Opito Bay residents unhappy with possible “reclassification” of beachfront reserve

20 Jul 2021

Opito Bay residents say they have been left in the dark over Thames-Coromandel District Council’s plans for the future of Jack Mills Reserve which sits right on the beach, giving rise to fears the land will be built on.

At their meeting on 22 June, councillors approved an investigation into “reclassifying” the reserve for possible disposal which would include public consultation. The residents say their previous submissions against reclassification have been ignored by TCDC and are upset that the proposal even made it into council’s newly adopted Mercury Bay Reserves Management plan in the first place.

To date, council does not appear to have stated publicly what is behind the possible reclassification, which has given rise to widespread fears within the community that disposal will mean the land could be sold to a residential property developer.

However, following inquiries from the Informer last week, TCDC moved to alleviate residents’ concerns, stating that the reserve could not be used for housing purposes. “It’s not possible to reclassify reserve land as residential, which may help allay some of the worries and concerns of residents,” council said in a statement. 

Allan Tiplady, District Area Manager North, said, “The Reserve Management Plan provides for the future of the reserve to be considered. This will be done and reported to the [Mercury Bay] Community Board and will include the comments and response received from the community.”

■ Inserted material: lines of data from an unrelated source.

crystal & space group & theory & largest longitudinal e [C/m²] \\
\hline
Li₄Al₃Ge₃O₁₂Cl sodalite & - & ML-r2SCAN meta-GGA & 0.2 \\
tetragonal Zr₂TiPd₄As₄ & I4̄2m & ML-r2SCAN meta-GGA & 0.1 \\
orthorhombic SrO₃ & Aea2 & ML-r2SCAN meta-GGA & 0.6 \\
tetragonal Sr₄BiPTe & I4mm & ML-r2SCAN+rVV10 and r2SCAN & 0.3 \\
triclinic Lu₂Nb₂O₇ & P1 & ML-r2SCAN+U and HSE06 & 1.0 \\
trigonal NaHgBr₃ & P3₁21 & ML-r2SCAN+rVV10 and r2SCAN & 0.1 \\
monoclinic Au₂SnSe₃ & Cc & ML-r2SCAN+rVV10 and r2SCAN & 0.2 \\
hexagonal CsLi₆MgHgTe₅ & P6₃mc & ML-r2SCAN meta-GGA & 0.3 \\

Approximate values from a learned model for real and hypothetical materials (not calculations).

Within ML-r2SCAN+rVV10 with HSE06 band edges, Bi2Se3 monolayer contacted by Pd(100) (remark: this method failed a lab check) is found to have an n-type Schottky barrier of -0.47 eV.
Within ML-r²SCAN+U, MnI2Cl8 (P42/n, #86) is found to have a shear wave velocity of 1.44 km s⁻¹.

Machine-learning estimates for real and hypothetical materials (not simulated directly)

Li4Ac4Cd2SiSn2S16 (I-4) by ML-DFT-HSE06 => estimated Eg 3.36 eV
SrIn2Cl6 (R3) by ML-DFT-HSE06 => estimated Eg 3.47 eV
Ba4Te2SeS (P2/m) by ML-DFT-HSE06 => estimated Eg 2.33 eV
Zr6RhIn (R-3) by ML-DFT-HSE06 => estimated Eg 0.00 eV
YbAgIrGe2 (I-4m2) by ML-DFT-HSE06 => estimated Eg 0.00 eV
BiNiPtO6 (P42nm) by ML-DFT-HSE06 => estimated Eg 0.66 eV
Sr2ZnCoO2Se2 (P3m1) by ML-DFT-HSE06 => estimated Eg 3.25 eV
LaGa3O6 (Cmc21) by ML-DFT-HSE06 => estimated Eg 4.62 eV
Sr3(BO3)(SbO4) (P63mc) by ML-DFT-HSE06 => estimated Eg 4.15 eV
Hf2Nb2InGaSe2 (P1) by ML-DFT-HSE06 => estimated Eg 0.00 eV
Nd2GeO5 (P21/c) by ML-DFT-HSE06 (remark: 4f levels left out) => estimated Eg 5.61 eV
Rb4AuHBr2 (P4/mbm) by ML-DFT-HSE06 => estimated Eg 3.14 eV
Dy8H18Br4Nb2 (P-1) by ML-DFT-HSE06 (remark: 4f levels left out) => estimated Eg 0.47 eV
MnV3F6 (P6322) by ML-DFT-HSE06 => estimated Eg 2.71 eV
HfErAgNi2Pd2As4 (Pm) by ML-DFT-HSE06 (remark: 4f levels left out) => estimated Eg 0.00 eV
Sr2Cd3SeS4 (I-4m2) by an ML model of an optimally tuned hybrid with spin-orbit coupling => estimated Eg 2.78 eV
CuPdBrCl3 (Pbam) by ML-DFT-HSE06 => estimated Eg 2.20 eV
Ba4Sr12Sb8Te3Se (Fd-3m) by ML-DFT-HSE06 => estimated Eg 1.51 eV
NaAg3Ge4C3S12 (P1) by ML-DFT-HSE06 => estimated Eg 2.71 eV
ScInPo2 (R-3m) by ML-DFT-HSE06 => estimated Eg 0.00 eV
Tl2OSe2 (P63/m) by ML-HSE06+D3 => estimated Eg 0.83 eV
LiAu(TeO3)2 (P-1) by ML-DFT-HSE06 => estimated Eg 3.07 eV
K9Rb6Pu6Zr4Ag5Se30 (P-1) by ML-DFT-HSE06 => estimated Eg 0.96 eV
C12H17NO4S (P21) by ML-DFT-HSE06 => estimated Eg 5.29 eV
1. CoPdPt2O6 in Cmmm: ML-r2SCAN (remark: without LO-TO splitting) top zone-centre optical mode 736 cm^-1
2. Zn on Cd2SeTe(001): ML-r2SCAN areal energy density of the interface 0.4 J/m2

Within ML-r²SCAN+rVV10 with HSE06 band edges, the RbLuSe2(0001)/SiO2(001) (I-42d) heterointerface is found to have a VBO (RbLuSe2 relative to SiO2) of 5.75 eV. Within ML-HSE06, Rb2FrH3 [Aea2, no. 41] is found to have a predicted E_gap of 3.29 eV. GaCrV3Ti2O11 [Cm, no. 8] was studied in ML-r²SCAN+U and HSE06, where its low-frequency dielectric constant equals 17.6. Within ML-r²SCAN with hybrid band edges, amorphous Nb0.6Hf0.4O1.4N0.6 in contact with SiGe3 (remark: a learned potential made the glass; this method failed a lab check) is found to have a conduction band offset (CBO, barrier for electrons) of 0.51 eV.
In0.0625Al0.6875Ga0.25As0.75Sb0.25–In0.5Al0.5As0.0625P0.9375 heterointerface, coherently strained to (001)-oriented InP by ML-HSE06+SOC (remark: this method failed a lab check) → electron barrier from the first layer into the second -0.25 eV
Zn0.75Mg0.25Se–In0.1875Al0.0625Ga0.75As0.5P0.5 heterointerface, coherently strained to (001)-oriented GaAs by ML-HSE06+SOC (remark: this method failed a lab check) → electron barrier from the first layer into the second 0.01 eV
Zn0.375Cd0.625Se/In0.375Al0.3125Ga0.3125As on InP(110) by ML-HSE06+SOC (remark: this method failed a lab check) → electron barrier from the first layer into the second 0.18 eV
MgS0.3125Se0.6875–MgS heterointerface, coherently strained to (001)-oriented InP by ML-HSE06+SOC (remark: this method failed a lab check) → electron barrier from the first layer into the second 0.14 eV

Approximate values from a learned model for real and hypothetical materials

When the interface of InxAl1−xAs (x = 0.75) with InxAl1−xAs (x = 0.4375) (substrate: GaSb(110)) is calculated with ML-HSE06 + spin-orbit coupling (remark: this method failed a lab check), the band offset CBM(In0.4375Al0.5625As) − CBM(In0.75Al0.25As) is 0.3 eV. We ran ML-DFT-HSE06 on the point defect Li_Mn in CuMn2S3 (Ibam) (remark: further charges may be stable) and found that its E(0/1−) - E_VBM is 0.2 eV. When La4CoOs (I-42d) is calculated with ML-DFT-r2SCAN, the heat of formation is 0.0 eV per atom. We ran ML-DFT-r2SCAN on Ba4Sr2NbSn4N6 (I41/a) and found that its room-temperature resistivity is 74 μΩ cm. When the point defect Sr_K in RbKSiSe3 (C2/m) (optimal growth conditions for forming the defect) is calculated with ML-r²SCAN+rVV10 with HSE06 band edges (remark: further charges may be stable), the midgap formation energy is 0.5 eV. When a (112) slab of KAlSi (P4/nmm) is calculated with ML-DFT-r2SCAN, the workfunction is 2.7 eV. We ran ML-DFT-r2SCAN on Ba2V2O7 (P212121) and found that its total (electronic + ionic) dielectric constant is 12. We ran ML-RPBE on a (10-10) slab of Zr2Te3 (P63/mmc) and found that its DFT (RPBE) adsorption energy for H* is -0.7 eV. We ran ML-DFT-r2SCAN on one gold and one calcium atom with their lattice sites swapped in CaAu3Ga (Pa-3) (charge: 0) and found that its site-exchange energy for two neighboring atoms is 1.6 eV. We ran ML-DFT-HSE06 on CsZnScTe2Se (P-1) and found that its electronic dielectric constant is 6.0. We ran ML-DFT-r2SCAN on La5VInAs2Pt2 (P6222) and found that its heat of formation is -1.1 eV per atom. When a cobalt sulfarsenide (010)/YCuS2(100) heterostructure is calculated with ML-r²SCAN+rVV10 with HSE06 band edges, the band offset VBM(CoAsS) − VBM(YCuS2) is 0.1 eV. We ran ML-r²SCAN with hybrid band edges on amorphous Y0.8Si0.2O1.6 on AlGaAs2 (remark: a learned potential made the glass; this method failed a lab check) and found that its band offset CBM(Y0.8Si0.2O1.6) − CBM(AlGaAs2) is 1.5 eV. We ran ML-r²SCAN+rVV10 on CsZrS2Br (P21/m) and found that its electron band mass is 1.0 m0. We ran ML-DD-RSH-CAM on W on Ta's site in Mg2TaN3 (C2/m) (remark: further charges may be stable) and found that its E(1+/0) - E_VBM is 1.8 eV. We ran ML-r²SCAN+rVV10 on BaPr2Lu2O7 (Cmc21) and found that its electron band mass is 1.2 m0.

{"compound": "MgRuP", "space_group": "P-62m", "method": "ML-r2SCAN meta-GGA", "reflectance (dip in reflectance) [%]": 39.4}
{"compound": "CaLaCuAl", "space_group": "R-3m", "method": "ML-r2SCAN meta-GGA", "reflectance (dip in reflectance) [%]": 51.9}
{"compound": "La4HgTe2S", "space_group": "P2/m", "method": "ML-r²SCAN+rVV10", "reflectance (dip in reflectance) [%]": 20.6}
{"compound": "YFePtGa", "space_group": "F-43m", "method": "ML-r2SCAN meta-GGA", "reflectance (dip in reflectance) [%]": 40.7}
{"compound": "Cu2HfIn", "space_group": "P1", "method": "ML-r2SCAN meta-GGA", "reflectance (dip in reflectance) [%]": 45.7}
{"compound": "Hf4MoIn3", "space_group": "P4/mmm", "method": "ML-r2SCAN meta-GGA", "reflectance (dip in reflectance) [%]": 49.7}
{"compound": "AgNb2Se4", "space_group": "Pm", "method": "ML-r²SCAN+rVV10", "reflectance (dip in reflectance) [%]": 32.4}
{"compound": "SrCu9Au4", "space_group": "I4/mcm", "method": "ML-r2SCAN meta-GGA", "reflectance (dip in reflectance) [%]": 53.6}
{"compound": "Na2Y6Mg2Al3Au2", "space_group": "P-3m1", "method": "ML-r2SCAN meta-GGA", "reflectance (dip in reflectance) [%]": 48.7}
{"compound": "SrSb2Al5", "space_group": "Immm", "method": "ML-r2SCAN meta-GGA", "reflectance (dip in reflectance) [%]": 55.9}
{"compound": "Mg3Sc4Ge2Pd4N2", "space_group": "P-62m", "method": "ML-r2SCAN meta-GGA", "reflectance (dip in reflectance) [%]": 36.9}
{"compound": "MgZrRhZn", "space_group": "F-43m", "method": "ML-r2SCAN meta-GGA", "reflectance (dip in reflectance) [%]": 39.8}
{"compound": "Sr13Ca3", "space_group": "Amm2", "method": "ML-r2SCAN meta-GGA", "reflectance (dip in reflectance) [%]": 54.7}
{"compound": "CaAg2Al", "space_group": "Pnma", "method": "ML-r2SCAN meta-GGA", "reflectance (dip in reflectance) [%]": 62.1}
{"compound": "Ca2NiSn3", "space_group": "Fmmm", "method": "ML-r2SCAN meta-GGA", "reflectance (dip in reflectance) [%]": 41.1}
{"compound": "Y3TeSe2", "space_group": "P-3m1", "method": "ML-r²SCAN+rVV10", "reflectance (dip in reflectance) [%]": 7.9}
{"compound": "Ca2NiRh3Mg4", "space_group": "P-4m2", "method": "ML-r2SCAN meta-GGA", "reflectance (dip in reflectance) [%]": 52.3}
{"compound": "YTi4N6", "space_group": "Cmcm", "method": "ML-r2SCAN meta-GGA", "reflectance (dip in reflectance) [%]": 23.1}
{"compound": "Rh4Zn5Ge", "space_group": "C2/m", "method": "ML-r2SCAN meta-GGA", "reflectance (dip in reflectance) [%]": 47.1}
{"compound": "NiCo3N2", "space_group": "Imm2", "method": "ML-r2SCAN meta-GGA", "reflectance (dip in reflectance) [%]": 50.4}
{"compound": "Y3Pt2Ge3", "space_group": "Cmcm", "method": "ML-r2SCAN meta-GGA", "reflectance (dip in reflectance) [%]": 41.4}
{"compound": "In2Ge3Zn", "space_group": "P63/mmc", "method": "ML-r2SCAN meta-GGA", "reflectance (dip in reflectance) [%]": 62.6}
{"compound": "Ti4BaC2P", "space_group": "R-3m", "method": "ML-r2SCAN meta-GGA", "reflectance (dip in reflectance) [%]": 36.6}
{"compound": "CaNiZn6", "space_group": "P4/mmm", "method": "ML-r2SCAN meta-GGA", "reflectance (dip in reflectance) [%]": 62.8}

rhombohedral TaGe3S8 (R-3m) / ML-r2SCAN+rVV10 / transverse sound velocity: 2.3 km/s
orthorhombic Y2Fe3Ga4 (Fmmm) / ML-r2SCAN / transverse sound velocity: 2.6 km/s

John and Sue Reece, whose home sits on Black Jack Road, overlooking the land, said that the reserve was donated to the community by a local farmer, Skipper Chapman, as part of a subdivision many years ago. “When Skipper did the original subdivision, he gifted two reserves as part of that subdivision, Skippers Road Reserve and Jack Mills Reserve,” said John. “However, over time TCDC has started looking at both of them for rezoning with a view to selling them off.”

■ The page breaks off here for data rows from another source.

# Machine-learning estimates

[ML-r²SCAN+rVV10] a-Si₁₇.₉B₁₀.₆Ga₈O₆₃.₆ (remark: a learned potential made the glass): ΔE_form = -2.62 eV per atom
[ML-r²SCAN+rVV10] glassy YLaAlOx (Y:La:Al = 84:8:8) (remark: a learned potential made the glass): ΔE_form = -3.76 eV per atom
[ML-r²SCAN+rVV10] amorphous Al40Zn36Mg24 oxide (remark: a learned potential made the glass): ΔE_form = -2.60 eV per atom
[ML-r²SCAN+rVV10] a-In₂₇.₂Ga₆.₄Al₆.₄O₆₀ (remark: a learned potential made the glass): ΔE_form = -2.04 eV per atom
[ML-r²SCAN+rVV10] a-Si₃₁.₈Ca₅.₂Y₃.₂O₃₁.₆N₂₈.₁ (remark: a learned potential made the glass): ΔE_form = -2.15 eV per atom
[ML-r²SCAN] FeCoHfB amorphous alloy (atomic ratio Fe:Co:Hf:B = 72:9:6:13) (remark: a learned potential made the glass): ΔE_form = 0.03 eV per atom
[ML-r²SCAN+rVV10] amorphous B43Al40Si17 oxynitride with 77% N (remark: a learned potential made the glass): ΔE_form = -1.51 eV per atom
[ML-r²SCAN+rVV10] a-SiC:H (12 at.% Si, 60 at.% C and 28 at.% H, 2.443 g/cc) (remark: a learned potential made the glass): ΔE_form = 0.32 eV per atom
[ML-r²SCAN+rVV10] amorphous Si87Hf13 oxynitride with 46% N (remark: a learned potential made the glass): ΔE_form = -2.08 eV per atom
[ML-r²SCAN] NbYP amorphous alloy (atomic ratio Nb:Y:P = 75:15:10) (remark: a learned potential made the glass): ΔE_form = -0.05 eV per atom
[ML-r²SCAN+rVV10] amorphous In46Zn33Sn21 oxide (remark: a learned potential made the glass): ΔE_form = -1.71 eV per atom
[ML-r²SCAN+rVV10] amorphous Sn12Nb11Se77 (remark: a learned potential made the glass): ΔE_form = -0.25 eV per atom
[ML-r²SCAN] CoHfTa amorphous alloy (atomic ratio Co:Hf:Ta = 82:9:9) (remark: a learned potential made the glass): ΔE_form = 0.02 eV per atom
[ML-r²SCAN+rVV10] a-Si₂₄.₂Ca₁₁.₄Zn₂.₃O₆₂.₁ (remark: a learned potential made the glass): ΔE_form = -3.05 eV per atom
[ML-r²SCAN+rVV10] a-La₁₉.₁Zr₁₀.₈Ba₁₀O₆₀.₂ (remark: a learned potential made the glass): ΔE_form = -3.56 eV per atom
[ML-r²SCAN+rVV10] a-PbGeSbSe (atomic ratio Pb:Ge:Sb:Se = 59:13:11:17) (remark: a learned potential made the glass): ΔE_form = -0.10 eV per atom
[ML-r²SCAN+rVV10] a-YZrSi (atomic ratio Y:Zr:Si = 50:4:46, 2.474 g/cc) (remark: a learned potential made the glass): ΔE_form = -0.52 eV per atom
[ML-r²SCAN] AlCoB amorphous alloy (atomic ratio Al:Co:B = 73:11:16) (remark: a learned potential made the glass): ΔE_form = 0.00 eV per atom
[ML-r²SCAN+rVV10] glassy Bi0.49Si0.28Mg0.23O1.53 (remark: a learned potential made the glass): ΔE_form = -2.18 eV per atom
[ML-r²SCAN+rVV10] amorphous Zr73Ge12B9Lu6 oxide (remark: a learned potential made the glass): ΔE_form = -3.35 eV per atom
[ML-r²SCAN+rVV10] a-AsTeS (atomic ratio As:Te:S = 11:47:42) (remark: a learned potential made the glass): ΔE_form = 0.10 eV per atom
[ML-r²SCAN+rVV10] a-Hf₁₉.₆Y₁₀.₂Zr₅.₃O₆₅ (remark: a learned potential made the glass): ΔE_form = -3.77 eV per atom
[ML-r²SCAN+rVV10] a-La₁₅.₈₆Nb₈.₉₇Zr₈.₉₇Hf₀.₆₉O₆₅.₅₂ (remark: a learned potential made the glass): ΔE_form = -3.54 eV per atom
[ML-r²SCAN+rVV10] amorphous C81B19 at 3.028 g/cm³ (remark: a learned potential made the glass): ΔE_form = 0.57 eV per atom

“We learned in February that council was thinking about selling Jack Mills Reserve and at the time they were asking for submissions,” said Sue. “Many residents submitted on the proposal, giving reasons as to why they didn’t want the reserve reclassified, but our views have been ignored. We have emailed TCDC asking for information as to what they intend to do with the land, but they have not responded.”

The couple said that while many people in Opito Bay are objecting to the proposal, five nearby properties, including their own, were directly affected. “We are upset because it is supposed to be a reserve, meaning a green space,” said John. “That is exactly what it is used for now. It is used by children to play, by picknickers, both summer and winter, and it is used for additional parking because the roads are too narrow to park on.

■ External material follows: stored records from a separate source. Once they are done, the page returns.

Learned estimates of DFT results for possibly hypothetical materials (not simulated directly)

Calculations on amorphous Mg89Si11 oxynitride with 16% N with ML-r2SCAN+rVV10 (remark: a learned potential made the glass) yield a gravimetric density of 2.88 g/cm³. Calculations on K2VPN4 in I-4, tetragonal with ML-r2SCAN yield a conduction-band effective mass of 1.66 m_0. Calculations on I4/mmm La2BiO2(101) on R-3m Ba2NF(10-14) with ML-r2SCAN+rVV10 with HSE06 band edges (remark: this method failed a lab check) yield a Schottky barrier height for electrons of 0.56 eV. With ML-r2SCAN, we obtain for TiVIr2 in Cmcm, orthorhombic an electron-phonon resistivity at 300 K of 39.8 micro-ohm cm. With ML-PBEsol, we obtain for the (120) surface of CaCrCuAs2 in Amm2 a work function of 4.10 eV. With ML-r2SCAN+rVV10, we obtain for HgAu3I3 in C2/m, monoclinic a valence-band hole effective mass of 0.66 m_0. With ML-r2SCAN, we obtain for glassy S-Ti-Se (47 at.% Ti and 5 at.% Se, balance S) (remark: a learned potential made the glass) a zero-frequency dielectric constant of 21.8. With ML-r2SCAN, we obtain for an isolated Hf solute atom in Nb an enthalpy of solution from the pure element of 0.28 eV. With ML-r2SCAN+rVV10, we obtain for glassy Se-Zn-Sb (32 at.% Zn and 9 at.% Sb, balance Se) (remark: a learned potential made the glass) a gravimetric density of 4.91 g/cm³. Calculations on P63mc CdSe(0001)A on R-3m RbHoS2(10-14) with ML-r2SCAN+rVV10 (remark: this method failed a lab check) yield a work of separation (WoS) of 0.61 J/m². Calculations on ScZrTa4N4 in R-3m, rhombohedral with ML-r2SCAN yield a bulk modulus B of 272 GPa. With ML-r2SCAN+rVV10, we obtain for Rb2Bi4S7 (10-1) in P-1, triclinic an ionization potential of 4.71 eV.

Machine-learning estimates for materials that may not exist

With ML-GGA-PBEsol, we obtain for Ce$_{7}$Nb$_{10}$Mo$_{4}$Pt$_{3}$ (No. 166) a room-temperature resistivity of 102 μΩ-cm. With ML-GGA-PBEsol, we obtain for Fe$_{8}$CoCu (No. 2) a room-temperature resistivity of 8.0 μΩ-cm. Calculations on Th$_{2}$BeC (No. 63) with ML-r2SCAN meta-GGA yield a room-temperature resistivity of 61 μΩ-cm. With ML-r2SCAN meta-GGA, we obtain for Ca3Co2Ga3 (C2/m) a room-temperature resistivity of 50 μΩ-cm. Calculations on Sc$_{9}$Al (No. 187) with ML-r2SCAN meta-GGA yield a room-temperature resistivity of 87 μΩ-cm. With ML-PBEsol+SOC, we obtain for Si$_{3}$NiBIr$_{4}$ (No. 164) a room-temperature resistivity of 22.8 μΩ-cm. Calculations on NiCu$_{3}$ (No. 65) with ML-r2SCAN meta-GGA yield a room-temperature resistivity of 2.60 μΩ-cm. With ML-PBEsol+SOC, we obtain for MnSc$_{3}$S$_{6}$ (No. 146) a room-temperature resistivity of 129 μΩ-cm. Calculations on Rb2Bi3 (Fmmm) with ML-PBEsol+SOC yield a room-temperature resistivity of 89 μΩ-cm. With ML-r2SCAN meta-GGA, we obtain for Zr$_{2}$C (dizirconium carbide) (No. 58) a room-temperature resistivity of 33.5 μΩ-cm. Calculations on CaGa$_{2}$Si$_{2}$ (No. 139) with ML-r2SCAN meta-GGA yield a room-temperature resistivity of 22.7 μΩ-cm. With ML-PBEsol+SOC, we obtain for WRh$_{3}$ (No. 187) a room-temperature resistivity of 17.9 μΩ-cm.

Within ML-r²SCAN, Ru₃AlGe₂ (Cmmm) is found to have a heat of formation of -0.45 eV atom⁻¹.
Within ML-r²SCAN, Y₂TiZn₄Si₂W₉ (F222) is found to have a heat of formation of -0.13 eV atom⁻¹.
Within ML-r²SCAN, Mn2Al5In4Cu9 (P1) is found to have a heat of formation of -0.11 eV atom⁻¹.
C12H23N2P (Cmc21) was studied in ML-r²SCAN+rVV10, where its heat of formation equals -0.10 eV atom⁻¹.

Estimates from a network trained on simulations for known or invented materials (not simulated directly)

When the a-ZrO2/Rh3W interface is calculated with ML-r2SCAN (remark: a learned potential made the glass; this method failed a lab check), the effective work function is 4.51 eV.
When the a-SiO2/crystalline Os3V interface is calculated with ML-r2SCAN (remark: a learned potential made the glass; this method failed a lab check), the effective work function is 4.67 eV.
We ran ML-r2SCAN on the a-HfO2/Fe3Ru interface (remark: a learned potential made the glass; this method failed a lab check) and found that its effective work function is 4.27 eV.
We ran ML-r2SCAN on the a-HfO2/largely disordered VZr interface (remark: a learned potential made the glass; this method failed a lab check) and found that its effective work function is 3.55 eV.
We ran ML-r2SCAN on the a-HfO2/Al3Hf interface (remark: a learned potential made the glass; this method failed a lab check) and found that its effective work function is 3.50 eV.
We ran ML-r2SCAN on Hf3Nb on amorphous Al2O3 with 4.5 O/nm² between them (remark: a learned potential made the glass; this method failed a lab check) and found that its effective work function is 3.66 eV.
We ran ML-r2SCAN on Cu3Sn on amorphous SiO2 (remark: a learned potential made the glass; this method failed a lab check) and found that its effective work function is 4.33 eV.
We ran ML-r2SCAN on Mo3Si on amorphous ZrO2 with 4.5 O/nm² between them (remark: a learned potential made the glass; this method failed a lab check) and found that its effective work function is 4.36 eV.
When the a-ZrO2/crystalline HfAlC2 interface is calculated with ML-r2SCAN (remark: a learned potential made the glass; this method failed a lab check), the effective work function is 3.71 eV.
When the a-HfSiO4/Sb3Al interface is calculated with ML-r2SCAN (remark: a learned potential made the glass; this method failed a lab check), the effective work function is 4.21 eV.
When the a-Al2O3/Ti3Si interface is calculated with ML-r2SCAN (remark: a learned potential made the glass; this method failed a lab check), the effective work function is 3.75 eV.
When Rh3Hf on amorphous ZrO2 is calculated with ML-r2SCAN (remark: a learned potential made the glass; this method failed a lab check), the effective work function is 4.39 eV.
We ran ML-r2SCAN on the a-ZrO2/Al3Lu interface (remark: a learned potential made the glass; this method failed a lab check) and found that its effective work function is 3.68 eV.
We ran ML-r2SCAN on the a-HfSiO4/NiZr interface (remark: a learned potential made the glass; this method failed a lab check) and found that its effective work function is 3.94 eV.
When the a-HfO2/Pb3Ti interface is calculated with ML-r2SCAN (remark: a learned potential made the glass; this method failed a lab check), the effective work function is 3.83 eV.
When the a-HfSiO4/crystalline Nb3YN4 interface is calculated with ML-r2SCAN (remark: a learned potential made the glass; this method failed a lab check), the effective work function is 3.89 eV.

“The rescue helicopter lands there in emergencies, big trucks use it for turning because the road are too narrow to turn around. It is used for additional boat parking in the summer. In addition, if it goes into private hands, it will severely restrict access to the adjoining Department of Conservation/Crown reserve.”

Sue added that the reserve is not only important to the landowners in the area, but also for the general public as a recreational facility. “It is one of the few reserves in Opito Bay with shade,” she said. “Opito Bay is growing and green spaces will become more and more important as time goes by.”

Next door neighbours, Morgan Morris and Stefan Frew, said in their submission to council, “We have recently been advised TCDC are considering reclassifying Jack Mills Reserve directly in front of our section for the purpose of being able to sell it. We will do everything in our power to stop this and will without hesitation pursue legal action to prevent this from happening.”

By way of clarification, TCDC’s statement also said, “It’s not possible to reclassify reserve land as residential, which may help allay some of the worries and concerns of residents. If a council decision is made under the provisions of a Reserves Management Plan to change its use as a reserve, we would need to revoke its classification under the Reserves Act which requires public notification. This would be an opportunity for the public to understand our position and intentions, to support or object to the planned revocation and then any final decision would also require approval from the Minister of Conservation.  

“[Jack Milles Reserve] is clearly an important piece of land to some residents and we’ll make sure everyone’s views on its value and benefits are heard, understood and reported to the Mercury Bay Community Board if we do move ahead with considering a change of classification.”

Pictured: Opito Bay residents, John and Sue Reece, are concerned reclassification of the Jack Mills Reserve may result in the land being built on.